Life of Mom: make breakfast, lunch, dinner, do laundry, housework, etc….Not for me! I do not always happily do these areas of motherhood. Actually, many times I loathe the idea that I have to do these things, most especially, since I do have children who are capable. So, I have them help. Their actual help is not always given willingly, but I hold my ground, they help.
Sometimes….sometimes, I feel guilty. I feel guilty that I am not a cheerful, and shiny morning mom. I am a mom who rolls out of bed because I have to get the bare basics done before the children head off to school. Shiny, I am not. Cheerful, not quite.
The bare basics? That would be IJ. Out of the four who leave the home by 0730, IJ is the one who is dependant upon me to get him up, dress him, feed him, pack his lunch, get his coat on, and out the door on time. He, thankfully, complies. Still though, he needs the assist. The girls, well, they are where I feel a bit of guilt. They wake up (to their own alarm clocks), make their breakfast (if they eat, which they are doing lately, thankfully), make their lunch and get out the door on time without any reminders from me. They truly are independent in this area of life. That is great, but sometimes I feel guilty that I do not help them, at all. Well, sometimes in a blue moon, I do help. Still though, a mom should make their kids breakfast with a smiling face. Right? A mom should pack the lunches with a smiling face. Right? A mom should send the children off to school with a kiss, hug, and smiling face. Right? The last statement has made me laugh. The 14 year old and 12 year old are not into the hugs and kisses, they cringe each time I make them participate in this activity, but a smiling face would be good, and accepted by them.

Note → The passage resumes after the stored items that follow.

Estimates, from a fitted model

# ML-estimated bandgap [eV]; ML-estimated volume per atom [Å³]; ML-estimated shear modulus [GPa]; ML-estimated melting point T_m [K]; ML-estimated θ_D [kelvin]
Ti0.995Ta0.005O2 = 3.20 10.65 105 2100 765
NaCo0.44Mn1.56O4 = 1.24 11.24 44.1 1400 457
K2NaBr3 = 6.95 32.7 8.8 890 183
ZnSeS2 = 2.07 22.1 17.6 740 238
Rb2SnSeS2 (Cmc21) = 2.55 33.0 8.4 890 159
InHgAsSe4 = 1.73 26.9 14.3 840 160
Mn2Fe2O5 = 1.68 10.97 54 1700 487
Ca2AlTa0.25Nb0.75O6 = 4.21 11.07 102 2200 626
Rb6AlN3 = 0.87 26.9 9.3 810 166
Tm(AgS)3 = 1.72 20.6 20.5 1300 198
Ga0.796In0.204As0.05Sb0.95 = 0.52 29.3 30.3 900 253
orthorhombic BaGaBO4 (#62) = 5.06 13.88 36.2 1600 369
Zn0.2In1.8O3 = 3.54 12.77 61 1900 417
KLuCdTe3 = 1.78 33.6 12.9 1300 146
Cu0.4625Ag1.3875Zn0.66Cd0.44SiSe4.1 = 1.99 23.5 19.5 1100 213
LaGd2Al3B4O15 = 6.93 10.28 76 1800 586
Cs1.96Tl0.04P4Pd3O14 = 2.26 16.18 17.8 1100 260
Mg0.98Ga0.02O = 7.63 9.26 129 2900 935
Er13S17Br3 = 2.93 23.9 30.9 1900 252
SrZnBiF = 0.65 22.9 18.5 1200 197
Rb4SiTe4 = 2.26 42.1 6.2 910 122
InSb0.05As0.95 = 0.36 28.2 28.3 1100 243
ZnS0.97Se0.03 = 3.55 19.90 32.7 1900 340
Ni2Ag7Bi3O10 = 1.80 14.55 22.8 1100 205
KNdO4 = 4.25 15.54 25.0 1300 317
Zn2Mo3S8 = 1.25 18.25 43.1 1400 350
La(GaSe2)3 = 2.21 25.4 22.4 1300 228
orthorhombic BaHgSnSe4 (#40) = 2.21 31.0 14.7 1100 161
GeH4IBrO6 = 3.93 13.23 13.0 530 245
BaNa2GeTe4 = 1.39 33.6 10.0 1100 154
La2.8Sm0.2InS6 = 1.90 23.8 31.9 1600 282
Zr0.75Hf0.25S2 = 1.69 22.5 25.4 1600 258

# Surrogate-model predictions for possibly hypothetical materials (not calculations)

cubic Ga5SrSb3 (100) surface (#215) by ML-r2SCAN+rVV10 => electron work function 3.93 eV
orthorhombic CoBaC (#62) by ML-hybrid DFT (HSE06) => estimated energy band gap 0.00 eV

No worries though, my guilt ridden moments only last for a few seconds. I suppose, ultimately, I do not feel that guilty otherwise I would change. Also, my children are independent, is that not one of our goals as a Mom – to raise our children to be independent and reliable people? That is one of my goals.
No worries, when I do start to feel a tad guilty, my compadre co-worker will blatantly remind me that this a good thing; the children do not need my assistance in the morning. That is our goal: to raise our children to be independent and reliable people.
Yes, you do see seven children, one is Benjamin’s girlfriend, Randie.
Left to Right: IJ, Randie-Lynn, Benjamin, ED, GD, EM, EJ
Where did this post come from? This morning, my sometimes guilt ridden moment arrived, ever so briefly, with my 10 year old daughter as she gave me a hug, and kiss goodbye. The guilt ridden moment passed as quickly as it came during our morning goodbye phrase that we say to each other; “Peace and joy to you this day.”
If you are a parent, do you ever have moments of parenting guilt even when you know that all is good?